Found this a very hard book to read as Mr Crayon's writing style is very dry. 3/5 Information wise excellent 5/5
Wayne Ison
Well researched-interesting insight into those who played major roles in the campaign.
Rick Brindle
This is en excellent book about Gallipoli, encompassing the Dardanelles Campaign of World War I. It tells you about the straegic overview, the accounts of the soldiers and sailors doing the fighting, and also from both sides. Most memorable point for me was Churchill's view of ships that sunk to mines (they were old) while the author rightly reminds us that the men who died in them were not.
Matt Howard
This campaign has fascinated me since I first read about it when I was in elementary school.
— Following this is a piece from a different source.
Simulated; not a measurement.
{"formula": "RuRhAl2", "space_group": "P4/mmm", "property": "Mössbauer parameters", "of": {"nucleus": "99Ru"}, "method": {"name": "r²SCAN", "program": "dft", "known_error": "In our tests its isomer shifts missed 11 measured ones by 0.06 mm/s on average, of a range of 1.9."}, "notes": ["The parameters are for atoms at rest. Velocities are for the γ ray of 89.4 keV. The coupling is eQVzz, for the excited level's tabulated quadrupole moment Q of +231 mb (Stone, IAEA, INDC(NDS)-0833, 2021).", "The isomer shift is against Ru metal, from the density at the nucleus by a straight line that is fitted to the measured shifts of 11 sites. Four of those are complex ions, which we calculated in salts of our own choice. We haven't compared this nucleus's calculated couplings with measured ones."], "structure": {"cell": {"a": 4.202, "c": 2.989}, "sites": [["Ru", "1a", 0, 0, 0], ["Rh", "1c", 0.5, 0.5, 0], ["Al", "2e", 0, 0.5, 0.5]], "relaxed_in": "r²SCAN", "starting_structure": "a calculated one from the Open Quantum Materials Database"}, "values": {"sites": {"Ru": {"isomer_shift_mm_per_s": -0.45, "quadrupole_coupling_mm_per_s": -0.45, "Vzz_1e21_V_per_m2": -5.85, "asymmetry": 0, "Vzz_axis": "along c"}}}, "ground_state": {"method": "r²SCAN", "program": "dft", "energy_above_hull_meV_per_atom": 8, "magnetic_order": "none"}, "notes_on_the_results": {"notes": ["By Löwdin's projections, Ru's d orbitals hold 7.67 electrons, and dxy + dx²−y² − (dxz + dyz)/2 − dz² is −0.04, with z along the axis of Vzz. These counts move charge from anions to cations, so they compare only between sites with like neighbours, and to about 0.03 electron. A positive imbalance makes Vzz more positive, but uneven p orbitals, which aren't counted, often outweigh it.", "The remaining notes are on the crystal's structure and ground state.", "The crystal lies 8 meV per atom above another structure of this formula, one from the Materials Project in space group Fm-3m."]}, "run_times": {"this_property": ["r²SCAN single point with electric field gradients (4 atoms, 18,772 k-points): 11 s on 16 vCPUs (AMD EPYC).", "r²SCAN single point with electric field gradients (4 atoms, 7,200 k-points): 14 s on 4 vCPUs (AMD EPYC).", "r²SCAN single point (4 atoms, 3,872 k-points): 13 s on 4 vCPUs (AMD EPYC).", "Together these used 4.7 vCPU-minutes."]}}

This book, though a little dated is still a great account of the events, the battles, and the hardships of the British and ANZAC troops. I think that anyone interested in WWI at all needs to have this book on their list of must reads.
A really good book, which gives a general overview of the campaign.

The book is primarily based on secondary sources (like memoirs) not on the primary documents. Sometimes it seems to be a bit judging and lacks objectivity.

An absolutely beautiful book. One paragraph by Carlyon should be enough to make Peter Fitzsimons put his crayons back in their box.
Mick Maye
Excellent coverage of the 1st AIF at Gallipoli.